I like to think of Lillian in that truly lovely environment, that “garden between dawn and sunrise,” among those wholesome, beautiful girls and those strong, handsome young men, all busy at a work which, however crude and inconsequential it may seem today, brought cheer and comfort to the millions, then. I like to think of her and Dorothy dashing along the hillsides, on range ponies, as painted Indians, or whooping cowboys; I like to think of them with their mother, in their apartment at the Brentwood, digging into the books which now for the first time they could afford to buy—making up, as far as might be, for the insufficient years.

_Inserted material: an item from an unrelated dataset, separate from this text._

Properties predicted by machine learning for possibly hypothetical materials:

With ML-DFT (r2SCAN), we obtain for Ga3Au4PtSr2 (P-4m2, #115) a plasma frequency of 4.76 eV. With ML-DFT (r2SCAN), we obtain for Ba8Cs (P6/mmm, #191) a plasma frequency of 1.38 eV. Calculations on Pt19Co7MnSc2 (C2/m, #12) with ML-r²SCAN, from the Fermi surface yield an average unscreened plasma frequency of 3.43 eV. With ML-DFT (r2SCAN), we obtain for Ga4CoNi2Y (R-3m, #166) a plasma frequency of 3.76 eV. Calculations on FeCo6 (C2/m) with ML-r²SCAN+rVV10 yield a plasma frequency of 7.41 eV. Calculations on ordered Ca0.5Sr0.5Ru (Fm-3m, #225) with ML-DFT (r2SCAN) yield a plasma frequency of 4.50 eV. With ML-DFT (r2SCAN), we obtain for GaAu3Y (Pnma, #62) a plasma frequency of 4.13 eV. Calculations on Bi12Yb2Sr9 (Pmn21, #31) with ML-r²SCAN, from the Fermi surface yield an average unscreened plasma frequency of 1.71 eV. Calculations on WTl3Ti2Pu2S2O12 (P1, #1) with ML-DFT (r2SCAN) yield a plasma energy ħω_p (r2SCAN) of 0.52 eV. Calculations on BiSn4Ba3P8 (P-43m, #215) with ML-DFT (r2SCAN) yield a plasma frequency of 2.04 eV. With ML-DFT (r2SCAN), we obtain for CaSc2Ir6Ru3 (R-3m) a plasma frequency of 3.39 eV. Calculations on Ti3Mg2Mo (P21/m) with ML-DFT (r2SCAN) yield a plasma energy ħω_p (r2SCAN) of 2.24 eV. Calculations on PdNiAlTi (Pmm2, #25) with ML-DFT (r2SCAN) yield a plasma frequency of 3.79 eV. Calculations on Ga5Pt2 (C2/c, #15) with ML-DFT (r2SCAN) yield a plasma frequency of 4.04 eV. Calculations on Mn4Ga5Ge15 (Cm) with ML-DFT (r2SCAN) yield a plasma frequency of 1.65 eV. Calculations on Ga2ZnAu (P4/mmm, #123) with ML-DFT (r2SCAN) yield a plasma energy ħω_p (r2SCAN) of 9.21 eV. With ML-DFT (r2SCAN), we obtain for Ir5Ni10Zr6Ba3 (Cmcm, #63) a plasma frequency of 2.23 eV. Calculations on ordered Hf0.5Zr0.5Co3Ni (R-3m, #166) with ML-DFT (r2SCAN) yield a plasma frequency of 2.74 eV. Calculations on Au5Y6 (Immm, #71) with ML-DFT (r2SCAN) yield a plasma frequency of 3.23 eV. With ML-r²SCAN+rVV10, we obtain for NiSc2P2 (P63/mmc, #194) a plasma frequency of 2.58 eV. Calculations on Mg2BaGe (P4/nmm, #129) with ML-DFT (r2SCAN) yield a plasma frequency of 2.52 eV. With ML-DFT (r2SCAN), we obtain for Co11Fe2Ga6Hf2Ce (I-4m2, #119) a plasma frequency of 2.48 eV. With ML-DFT (r2SCAN), we obtain for Ni2Zn9AlYO2 (P-3m1, #164) a plasma frequency of 3.88 eV. With ML-DFT (r2SCAN), we obtain for Cr2Ti3Si3 (P63/mcm, #193) a plasma frequency of 1.90 eV. With ML-DFT (r2SCAN), we obtain for Nb2Zn3Pd9Au4 (P42/mnm) a plasma frequency of 3.17 eV. Calculations on AlNb3Ta2 (P4/mmm, #123) with ML-DFT (r2SCAN) yield a plasma frequency of 4.79 eV. With ML-DFT (r2SCAN), we obtain for ordered NiGe0.5Sn0.5 (P21/m, #11) a plasma frequency of 5.60 eV. Calculations on Pt4Y3La (Pm, #6) with ML-DFT (r2SCAN) yield a plasma frequency of 3.63 eV. With ML-DFT (r2SCAN), we obtain for Y4Al2Cu5GeIr (P4/nmm, #129) a plasma frequency of 3.48 eV. Calculations on Y2RhCu3 (Pmm2) with ML-DFT (r2SCAN) yield a plasma frequency of 4.45 eV. Calculations on ordered AgIn0.5Al0.5 (Pmm2, #25) with ML-DFT (r2SCAN) yield a plasma frequency of 7.23 eV. Calculations on La2Rh5InB2 (P4/mbm) with ML-DFT (r2SCAN) yield a plasma frequency of 2.90 eV.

How starved they were for books! They would drop into a book shop for one, and come out with an armful. Before they knew it, they were acquiring a library. Life was becoming worth while. Lillian to Nell: “The world unfolds itself to me more and more every day, and sometimes it seems so bright; then it changes ...”

For the most part she thought herself very well off—in a world where no one is more than passably happy—and increasingly devoted herself to her work.